■ **Directions for this task**:
Answer from the TEX Live text below:
1. What is used for PDF display on the Mac?
2. What is the system-supplied package for RPM systems called?
3. What must be removed before a Linux user switches to the TEX Live from TUG?

■ **Document extract**:
╔══
This is TEX Live for Mac plus the TEXshop editor (the Mac’s own built-in Preview is used for the PDF display).

TEX Live (Unix & GNU/Linux, including Apple Macintosh OS X; and Windows)

The full TEX Live system from TUG.

The TEX Collection DVD also includes a screenshot of the whole CTAN archive.

Choice of TEX Live for Linux users

Users of Linux (Red Hat/CentOS/Fedora, Debian/Ubuntu, and their derivative systems) can choose between the TUG TEX Live from the DVD are their system-supplied package (texlive-full for Debian (DEB) systems or texlive-scheme-full for RedHat Package Manager (RPM) systems). These system packages can be installed using the system’s package manager (eg dnf or yum for RPMs; apt-get or apt for DEBs; or a graphical installer like Synaptic or Software etc), as these provide tighter integration with other software such as editors and viewers, but the version is usually tied to the version of the operating system. The TEX Live from TUG can be updated independently of the operating system, and SHOULD be used where the latest features are always required (in which case any system-installed packaged version MUST be removed first, to avoid conflicts and unresolved dependencies — see the notes in the appendix ‘Installation’ below).
╚══
■ **Supplied information**:
╔══
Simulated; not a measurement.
{"formula": "Zr2PdPtAl2", "space_group": "P-6m2", "property": "Bader charges", "method": {"name": "r²SCAN, with Bader's analysis of the density", "program": "our DFT code", "known_error": "In our tests on over 100 crystals, our DFT code's and VASP's mean charges of an element differed by 0.01 e in the median, and by about 0.3 e at most, in perchlorates, where our DFT code's match a calculation with all the electrons."}, "notes": ["Sites are numbered by element in the order of the structure's list, and are given only where an element's atoms differ by 0.05 e or more.", "A Bader charge is not an oxidation state: in a salt it's usually smaller, and in an alloy it also counts how the atoms share the space.", "Our own script averages the atoms' charges, and gives any maximum of the density on a bond between two like atoms of a non-metal or metalloid to those atoms.", "Electrons between the atoms, as in an electride, count as an atom's unless the density has a maximum there.", "The values leave out spin–orbit coupling."], "values": {"mean_charges_e": {"Zr": 1.34, "Pd": -2.1, "Pt": -2.91, "Al": 1.16}, "charges_of_unlike_sites_e": {"Al1": 1.34, "Al2": 0.99}, "mean_basin_volumes_Å3": {"Zr": 14.4, "Pd": 24.9, "Pt": 29.2, "Al": 10.1}}, "structure": {"cell": {"a": 4.538, "c": 5.784}, "sites": [["Zr", "2g", 0, 0, 0.2513], ["Pd", "1c", "1/3", "2/3", 0], ["Pt", "1f", "2/3", "1/3", 0.5], ["Al", "1d", "1/3", "2/3", 0.5], ["Al", "1e", "2/3", "1/3", 0]], "relaxed_in": "r²SCAN", "starting_structure": "a calculated one from the Open Quantum Materials Database"}, "ground_state": {"method": "r²SCAN", "program": "our DFT code", "energy_above_hull_meV_per_atom": 89, "magnetic_order": "none"}, "run_times": {"this_property": ["Our DFT code, r²SCAN single point with Bader charges (6 atoms, 1,089 k-points): 23 s on 4 vCPUs (AMD EPYC)."]}}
╚══
■ **Solution to the exercise**:
1. The Mac's built-in Preview.
2. texlive-scheme-full.
3. Any system-installed packaged version.